● Complete the following
#1 According to the post on generating circuits from language constructs, what is used right now to control APUs from a central program?
#2 List the three things that the post on generating circuits from language constructs says "are bound to fail in the end".

Generating an "optimal" circuit from a language construct

We use high level languages to provide an abstraction against the hardware, OS, system services we want to use. The compiler is responsible for this mapping. So when I write a simple loop

for(i=1;i<N;i++)
{
a[i] = b[i] +c[i];
}


or for you Fortran types out there

do i=0,N-1
a(i)=b(i)+c(i)
enddo


The compiler will turn that into an assembly language loop, which loads an iteration counter (i) into a register, either load registers with a[i], b[i], and c[i], or do memory operations to load compute and then save.
While I am sitting here thinking about how to build a fast circuit to do this computation, and not this shouldn’t be hard, it occured to me that the compiler has a fixed, albeit general, model of the processor within it.
Well of course. How else could it generate instructions, and optimize them …
Ok. Now remove the constraint of a fixed model. The issues will be similar, but now you get to ask a question of how best to represent this particular operation as a circuit. I am wondering how much sense it makes to go in a partially opposite direction, where once you know where the code spends its time, you can replace the time expensive versions with circuits to do the equivalent computing. This is not a great epiphany, Stretch and a few others have been doing it.
The other issue is that not all codes spend large amounts of time in one or two functions. And if they did, you have something akin to an Amdahl’s law in operation. Even if you could make the most time expensive portions vanish in an infinitely fast processor, you are limited by the time-inexpensive portions which now dominate the calculation.
So while this is an interesting direction, I am not sure it is the best, or the most general one.
Right now we use APIs to control APUs from a central program. We pre-define their functions, and then issue ostensibly library calls to them. I think we have something there. But the APU needs to be tightly coupled to the machine for this to work. Long latencies, low memory access bandwidth, forcing a particular programming model are bound to fail in the end, as they would not be general enough.

● Extracted entries
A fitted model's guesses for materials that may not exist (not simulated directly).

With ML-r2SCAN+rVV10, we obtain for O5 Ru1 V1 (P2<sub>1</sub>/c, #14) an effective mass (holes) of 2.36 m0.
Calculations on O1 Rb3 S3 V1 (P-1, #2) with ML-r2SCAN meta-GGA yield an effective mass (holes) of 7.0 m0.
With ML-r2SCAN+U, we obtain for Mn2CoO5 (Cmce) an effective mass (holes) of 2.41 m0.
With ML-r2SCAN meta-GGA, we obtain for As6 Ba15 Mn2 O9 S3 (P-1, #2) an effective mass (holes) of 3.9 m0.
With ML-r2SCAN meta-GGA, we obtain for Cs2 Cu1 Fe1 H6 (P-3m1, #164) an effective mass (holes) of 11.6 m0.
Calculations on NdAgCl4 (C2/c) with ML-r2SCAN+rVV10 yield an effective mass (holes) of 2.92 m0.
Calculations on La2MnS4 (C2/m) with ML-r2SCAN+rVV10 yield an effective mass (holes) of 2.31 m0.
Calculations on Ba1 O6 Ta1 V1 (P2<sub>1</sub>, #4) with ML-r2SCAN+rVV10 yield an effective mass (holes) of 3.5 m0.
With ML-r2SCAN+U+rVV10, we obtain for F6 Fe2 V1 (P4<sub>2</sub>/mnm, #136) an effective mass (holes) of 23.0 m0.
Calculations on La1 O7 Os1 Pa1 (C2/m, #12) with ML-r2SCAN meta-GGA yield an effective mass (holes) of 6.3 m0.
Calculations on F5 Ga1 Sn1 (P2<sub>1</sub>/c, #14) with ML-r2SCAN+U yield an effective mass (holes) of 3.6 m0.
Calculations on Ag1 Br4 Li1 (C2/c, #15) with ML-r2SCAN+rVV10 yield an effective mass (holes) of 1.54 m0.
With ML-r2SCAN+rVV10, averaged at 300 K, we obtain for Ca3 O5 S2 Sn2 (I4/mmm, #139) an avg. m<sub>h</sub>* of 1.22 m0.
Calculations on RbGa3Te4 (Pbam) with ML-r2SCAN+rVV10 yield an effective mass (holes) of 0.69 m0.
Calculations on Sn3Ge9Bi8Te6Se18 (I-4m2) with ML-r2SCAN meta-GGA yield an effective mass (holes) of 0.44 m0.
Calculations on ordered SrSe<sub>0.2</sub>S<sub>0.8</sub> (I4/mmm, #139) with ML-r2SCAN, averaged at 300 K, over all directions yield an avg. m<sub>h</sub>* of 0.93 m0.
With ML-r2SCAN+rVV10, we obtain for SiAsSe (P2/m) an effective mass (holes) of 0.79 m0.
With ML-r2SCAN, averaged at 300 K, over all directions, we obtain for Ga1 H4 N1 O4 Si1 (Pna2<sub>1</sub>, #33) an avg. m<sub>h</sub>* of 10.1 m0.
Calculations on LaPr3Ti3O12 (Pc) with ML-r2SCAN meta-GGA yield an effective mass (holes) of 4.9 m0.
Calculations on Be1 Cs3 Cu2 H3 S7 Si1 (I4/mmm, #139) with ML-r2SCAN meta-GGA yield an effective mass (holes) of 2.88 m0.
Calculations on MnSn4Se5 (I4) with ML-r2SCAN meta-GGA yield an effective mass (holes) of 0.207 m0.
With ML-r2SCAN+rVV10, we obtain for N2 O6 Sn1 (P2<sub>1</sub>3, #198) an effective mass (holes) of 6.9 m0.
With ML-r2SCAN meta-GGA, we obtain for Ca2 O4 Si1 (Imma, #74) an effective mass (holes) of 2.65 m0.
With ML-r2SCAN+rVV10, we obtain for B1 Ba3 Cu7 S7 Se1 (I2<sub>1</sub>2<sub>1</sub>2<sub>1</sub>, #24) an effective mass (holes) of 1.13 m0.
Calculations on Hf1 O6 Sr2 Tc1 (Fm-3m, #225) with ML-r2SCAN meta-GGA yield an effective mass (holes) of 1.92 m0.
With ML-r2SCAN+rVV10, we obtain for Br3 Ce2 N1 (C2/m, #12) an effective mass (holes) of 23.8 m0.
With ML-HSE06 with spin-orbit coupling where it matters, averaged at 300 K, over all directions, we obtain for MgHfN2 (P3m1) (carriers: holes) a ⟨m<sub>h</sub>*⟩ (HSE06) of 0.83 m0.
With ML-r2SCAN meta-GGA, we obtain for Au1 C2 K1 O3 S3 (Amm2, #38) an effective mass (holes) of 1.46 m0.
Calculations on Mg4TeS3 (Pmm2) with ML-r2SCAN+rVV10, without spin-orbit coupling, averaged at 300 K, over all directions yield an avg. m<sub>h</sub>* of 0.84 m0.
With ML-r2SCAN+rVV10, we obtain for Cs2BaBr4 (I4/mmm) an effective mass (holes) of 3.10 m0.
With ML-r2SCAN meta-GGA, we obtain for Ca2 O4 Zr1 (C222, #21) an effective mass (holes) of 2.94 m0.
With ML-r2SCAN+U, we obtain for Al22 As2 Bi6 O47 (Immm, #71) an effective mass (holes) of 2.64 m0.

--

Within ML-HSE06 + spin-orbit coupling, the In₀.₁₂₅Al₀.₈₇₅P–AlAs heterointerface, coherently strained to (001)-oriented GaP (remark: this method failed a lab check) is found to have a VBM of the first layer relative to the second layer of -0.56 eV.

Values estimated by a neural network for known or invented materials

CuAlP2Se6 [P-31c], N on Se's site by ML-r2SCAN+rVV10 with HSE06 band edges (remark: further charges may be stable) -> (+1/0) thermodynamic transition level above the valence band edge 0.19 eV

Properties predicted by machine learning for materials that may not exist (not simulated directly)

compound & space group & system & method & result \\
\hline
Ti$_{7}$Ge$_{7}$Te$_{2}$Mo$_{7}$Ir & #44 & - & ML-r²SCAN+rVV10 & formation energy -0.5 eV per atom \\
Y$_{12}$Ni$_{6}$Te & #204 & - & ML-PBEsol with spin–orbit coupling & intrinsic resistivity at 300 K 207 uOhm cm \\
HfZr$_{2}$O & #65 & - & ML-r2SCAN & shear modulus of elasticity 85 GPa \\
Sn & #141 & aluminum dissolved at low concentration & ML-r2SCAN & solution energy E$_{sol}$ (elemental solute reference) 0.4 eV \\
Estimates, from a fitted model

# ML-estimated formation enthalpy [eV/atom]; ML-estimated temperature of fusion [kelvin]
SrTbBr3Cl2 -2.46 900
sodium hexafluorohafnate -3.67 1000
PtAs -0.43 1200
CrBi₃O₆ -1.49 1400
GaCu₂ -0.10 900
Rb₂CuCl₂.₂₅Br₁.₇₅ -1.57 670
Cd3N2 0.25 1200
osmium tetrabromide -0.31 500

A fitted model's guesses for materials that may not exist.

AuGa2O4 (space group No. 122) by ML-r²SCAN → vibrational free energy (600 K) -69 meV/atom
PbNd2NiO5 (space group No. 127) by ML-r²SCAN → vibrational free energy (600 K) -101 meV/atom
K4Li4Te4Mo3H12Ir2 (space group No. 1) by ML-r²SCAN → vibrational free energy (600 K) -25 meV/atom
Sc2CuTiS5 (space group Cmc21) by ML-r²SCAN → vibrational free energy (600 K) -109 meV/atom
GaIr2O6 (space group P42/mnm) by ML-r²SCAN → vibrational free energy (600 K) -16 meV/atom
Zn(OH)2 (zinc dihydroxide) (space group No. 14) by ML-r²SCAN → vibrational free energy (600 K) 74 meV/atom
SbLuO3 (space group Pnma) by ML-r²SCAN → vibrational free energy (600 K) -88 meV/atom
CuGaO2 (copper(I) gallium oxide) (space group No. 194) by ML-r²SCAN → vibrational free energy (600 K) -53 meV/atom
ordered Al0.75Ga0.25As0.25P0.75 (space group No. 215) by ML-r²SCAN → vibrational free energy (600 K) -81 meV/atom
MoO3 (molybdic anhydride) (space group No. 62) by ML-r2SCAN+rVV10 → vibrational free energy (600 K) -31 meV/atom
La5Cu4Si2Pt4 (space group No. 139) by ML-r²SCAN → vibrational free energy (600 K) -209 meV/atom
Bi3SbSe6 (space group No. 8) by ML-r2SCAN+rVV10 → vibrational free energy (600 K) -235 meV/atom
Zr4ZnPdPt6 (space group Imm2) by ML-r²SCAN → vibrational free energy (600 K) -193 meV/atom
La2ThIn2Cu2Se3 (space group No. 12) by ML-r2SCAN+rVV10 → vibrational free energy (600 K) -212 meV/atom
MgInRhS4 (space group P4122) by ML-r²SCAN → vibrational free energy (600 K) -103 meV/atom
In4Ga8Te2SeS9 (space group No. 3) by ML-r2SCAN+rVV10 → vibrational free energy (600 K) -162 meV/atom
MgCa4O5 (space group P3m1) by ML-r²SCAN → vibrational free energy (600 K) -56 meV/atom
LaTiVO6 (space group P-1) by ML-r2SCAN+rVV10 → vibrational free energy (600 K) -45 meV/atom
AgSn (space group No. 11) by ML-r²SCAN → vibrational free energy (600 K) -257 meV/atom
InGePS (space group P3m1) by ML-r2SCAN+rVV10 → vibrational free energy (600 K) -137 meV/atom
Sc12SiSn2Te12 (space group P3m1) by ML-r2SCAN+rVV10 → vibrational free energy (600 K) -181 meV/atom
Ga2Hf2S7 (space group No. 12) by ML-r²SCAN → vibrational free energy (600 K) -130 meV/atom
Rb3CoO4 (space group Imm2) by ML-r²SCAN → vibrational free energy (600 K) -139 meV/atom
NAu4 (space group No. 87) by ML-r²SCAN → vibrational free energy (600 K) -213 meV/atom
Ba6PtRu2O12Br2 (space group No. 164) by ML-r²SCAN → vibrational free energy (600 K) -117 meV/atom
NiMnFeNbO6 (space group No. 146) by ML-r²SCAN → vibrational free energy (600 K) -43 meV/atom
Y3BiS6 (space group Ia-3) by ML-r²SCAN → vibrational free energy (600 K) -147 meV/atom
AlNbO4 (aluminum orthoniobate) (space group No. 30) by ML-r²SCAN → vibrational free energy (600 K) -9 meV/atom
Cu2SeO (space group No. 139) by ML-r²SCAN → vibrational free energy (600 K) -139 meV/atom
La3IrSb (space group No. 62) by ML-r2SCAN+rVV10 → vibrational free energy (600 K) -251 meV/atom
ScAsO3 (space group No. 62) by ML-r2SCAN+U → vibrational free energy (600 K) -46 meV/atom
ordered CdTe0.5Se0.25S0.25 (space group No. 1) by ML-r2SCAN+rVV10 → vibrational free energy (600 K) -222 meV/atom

==

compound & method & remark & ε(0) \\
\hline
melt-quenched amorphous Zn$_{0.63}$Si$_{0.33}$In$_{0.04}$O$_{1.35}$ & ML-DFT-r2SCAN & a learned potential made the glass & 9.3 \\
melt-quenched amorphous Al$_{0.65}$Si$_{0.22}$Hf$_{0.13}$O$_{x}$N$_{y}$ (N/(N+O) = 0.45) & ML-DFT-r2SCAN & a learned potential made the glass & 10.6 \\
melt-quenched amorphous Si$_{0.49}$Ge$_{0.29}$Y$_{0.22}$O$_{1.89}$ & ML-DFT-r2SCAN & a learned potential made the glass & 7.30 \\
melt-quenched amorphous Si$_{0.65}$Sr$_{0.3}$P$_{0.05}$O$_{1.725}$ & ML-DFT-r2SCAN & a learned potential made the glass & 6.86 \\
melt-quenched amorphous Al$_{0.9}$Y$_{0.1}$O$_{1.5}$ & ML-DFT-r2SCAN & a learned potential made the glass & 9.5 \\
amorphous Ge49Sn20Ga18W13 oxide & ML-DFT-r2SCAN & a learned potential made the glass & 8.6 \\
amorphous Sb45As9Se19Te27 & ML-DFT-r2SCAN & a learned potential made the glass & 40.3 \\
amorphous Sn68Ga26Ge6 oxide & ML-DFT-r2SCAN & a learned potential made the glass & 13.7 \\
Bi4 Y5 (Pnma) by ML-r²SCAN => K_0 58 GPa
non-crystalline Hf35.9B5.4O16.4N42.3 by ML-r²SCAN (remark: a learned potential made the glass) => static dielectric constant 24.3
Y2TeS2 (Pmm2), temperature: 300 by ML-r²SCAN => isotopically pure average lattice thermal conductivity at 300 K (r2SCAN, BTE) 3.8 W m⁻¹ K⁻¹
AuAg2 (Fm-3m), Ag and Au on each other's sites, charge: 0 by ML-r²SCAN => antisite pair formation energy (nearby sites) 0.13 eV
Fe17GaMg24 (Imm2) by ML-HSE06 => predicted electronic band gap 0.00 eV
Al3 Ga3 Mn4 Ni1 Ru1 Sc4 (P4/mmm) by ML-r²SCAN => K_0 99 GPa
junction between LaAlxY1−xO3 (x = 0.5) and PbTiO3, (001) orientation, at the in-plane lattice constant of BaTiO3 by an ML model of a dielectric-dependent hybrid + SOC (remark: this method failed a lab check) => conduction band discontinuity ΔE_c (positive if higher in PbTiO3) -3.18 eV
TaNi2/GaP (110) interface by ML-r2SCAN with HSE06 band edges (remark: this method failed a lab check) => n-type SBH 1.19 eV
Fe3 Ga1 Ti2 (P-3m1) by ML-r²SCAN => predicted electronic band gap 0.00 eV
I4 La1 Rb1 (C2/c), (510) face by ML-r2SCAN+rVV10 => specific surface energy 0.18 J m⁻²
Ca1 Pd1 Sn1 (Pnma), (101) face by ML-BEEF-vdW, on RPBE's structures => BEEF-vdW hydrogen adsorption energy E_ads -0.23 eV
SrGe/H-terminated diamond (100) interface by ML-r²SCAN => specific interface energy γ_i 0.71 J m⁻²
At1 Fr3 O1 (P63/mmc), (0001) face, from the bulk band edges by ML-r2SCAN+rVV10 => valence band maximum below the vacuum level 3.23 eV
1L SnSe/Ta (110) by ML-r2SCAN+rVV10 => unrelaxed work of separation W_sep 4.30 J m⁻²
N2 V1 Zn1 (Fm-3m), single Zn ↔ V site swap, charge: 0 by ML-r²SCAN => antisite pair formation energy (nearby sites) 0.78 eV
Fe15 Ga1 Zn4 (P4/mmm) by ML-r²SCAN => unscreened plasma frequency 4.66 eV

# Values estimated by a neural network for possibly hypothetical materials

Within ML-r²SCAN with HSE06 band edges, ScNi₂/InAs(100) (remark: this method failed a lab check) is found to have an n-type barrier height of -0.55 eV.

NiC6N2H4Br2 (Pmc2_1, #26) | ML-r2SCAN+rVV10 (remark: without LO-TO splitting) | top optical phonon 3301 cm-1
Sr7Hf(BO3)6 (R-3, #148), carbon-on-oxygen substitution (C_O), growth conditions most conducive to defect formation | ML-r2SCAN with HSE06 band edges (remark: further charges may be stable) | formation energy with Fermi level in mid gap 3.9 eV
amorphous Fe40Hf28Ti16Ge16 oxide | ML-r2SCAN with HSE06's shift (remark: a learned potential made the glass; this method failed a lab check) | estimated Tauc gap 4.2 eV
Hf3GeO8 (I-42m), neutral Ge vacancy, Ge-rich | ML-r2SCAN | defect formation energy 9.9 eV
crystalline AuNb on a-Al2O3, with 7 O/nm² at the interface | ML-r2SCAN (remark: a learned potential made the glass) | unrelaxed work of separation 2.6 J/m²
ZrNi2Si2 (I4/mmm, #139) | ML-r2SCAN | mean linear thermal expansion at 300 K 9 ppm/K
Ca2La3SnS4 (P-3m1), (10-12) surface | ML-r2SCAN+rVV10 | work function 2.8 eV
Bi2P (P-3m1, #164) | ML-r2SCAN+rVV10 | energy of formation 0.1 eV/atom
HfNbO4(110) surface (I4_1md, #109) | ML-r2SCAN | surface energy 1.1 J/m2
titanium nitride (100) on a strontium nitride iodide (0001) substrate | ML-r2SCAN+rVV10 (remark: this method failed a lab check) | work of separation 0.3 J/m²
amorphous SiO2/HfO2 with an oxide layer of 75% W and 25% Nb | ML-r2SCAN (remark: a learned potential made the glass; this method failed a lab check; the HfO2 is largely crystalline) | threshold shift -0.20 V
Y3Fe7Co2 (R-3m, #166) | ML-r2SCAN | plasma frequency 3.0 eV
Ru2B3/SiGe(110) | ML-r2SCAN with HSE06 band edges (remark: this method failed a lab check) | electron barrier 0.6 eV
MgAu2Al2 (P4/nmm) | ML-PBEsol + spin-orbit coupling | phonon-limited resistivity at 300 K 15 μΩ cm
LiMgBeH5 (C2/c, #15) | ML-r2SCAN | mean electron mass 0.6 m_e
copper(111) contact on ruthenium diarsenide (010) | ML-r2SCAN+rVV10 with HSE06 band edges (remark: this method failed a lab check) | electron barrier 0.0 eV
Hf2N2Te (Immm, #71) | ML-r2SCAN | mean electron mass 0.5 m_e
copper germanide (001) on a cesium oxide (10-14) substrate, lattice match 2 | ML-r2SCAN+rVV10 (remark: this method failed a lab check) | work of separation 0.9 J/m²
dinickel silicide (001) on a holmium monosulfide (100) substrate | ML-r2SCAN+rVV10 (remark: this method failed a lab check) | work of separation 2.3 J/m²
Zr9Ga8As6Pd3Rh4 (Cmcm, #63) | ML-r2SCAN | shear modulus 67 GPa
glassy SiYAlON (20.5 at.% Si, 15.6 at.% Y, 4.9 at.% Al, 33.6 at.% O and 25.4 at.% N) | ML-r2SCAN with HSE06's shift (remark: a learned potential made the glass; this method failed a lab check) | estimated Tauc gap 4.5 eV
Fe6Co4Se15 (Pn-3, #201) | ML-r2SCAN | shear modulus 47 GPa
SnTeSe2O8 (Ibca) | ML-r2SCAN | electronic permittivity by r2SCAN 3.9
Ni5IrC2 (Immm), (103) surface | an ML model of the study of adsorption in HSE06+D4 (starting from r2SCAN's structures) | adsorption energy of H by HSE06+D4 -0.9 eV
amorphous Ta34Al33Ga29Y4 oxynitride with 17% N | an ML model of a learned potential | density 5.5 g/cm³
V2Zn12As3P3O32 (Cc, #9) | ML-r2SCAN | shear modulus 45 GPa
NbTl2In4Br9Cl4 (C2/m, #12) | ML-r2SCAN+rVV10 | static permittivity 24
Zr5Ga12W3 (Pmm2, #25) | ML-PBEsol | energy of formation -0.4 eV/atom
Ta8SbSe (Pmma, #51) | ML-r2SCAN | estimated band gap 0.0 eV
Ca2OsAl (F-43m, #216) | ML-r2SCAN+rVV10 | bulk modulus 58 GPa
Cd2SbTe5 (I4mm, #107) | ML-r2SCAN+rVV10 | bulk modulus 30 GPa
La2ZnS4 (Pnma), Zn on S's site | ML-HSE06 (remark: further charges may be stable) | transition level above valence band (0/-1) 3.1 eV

● Exercise responses
#1 APIs

#2
- Long latencies
- Low memory access bandwidth
- Forcing a particular programming model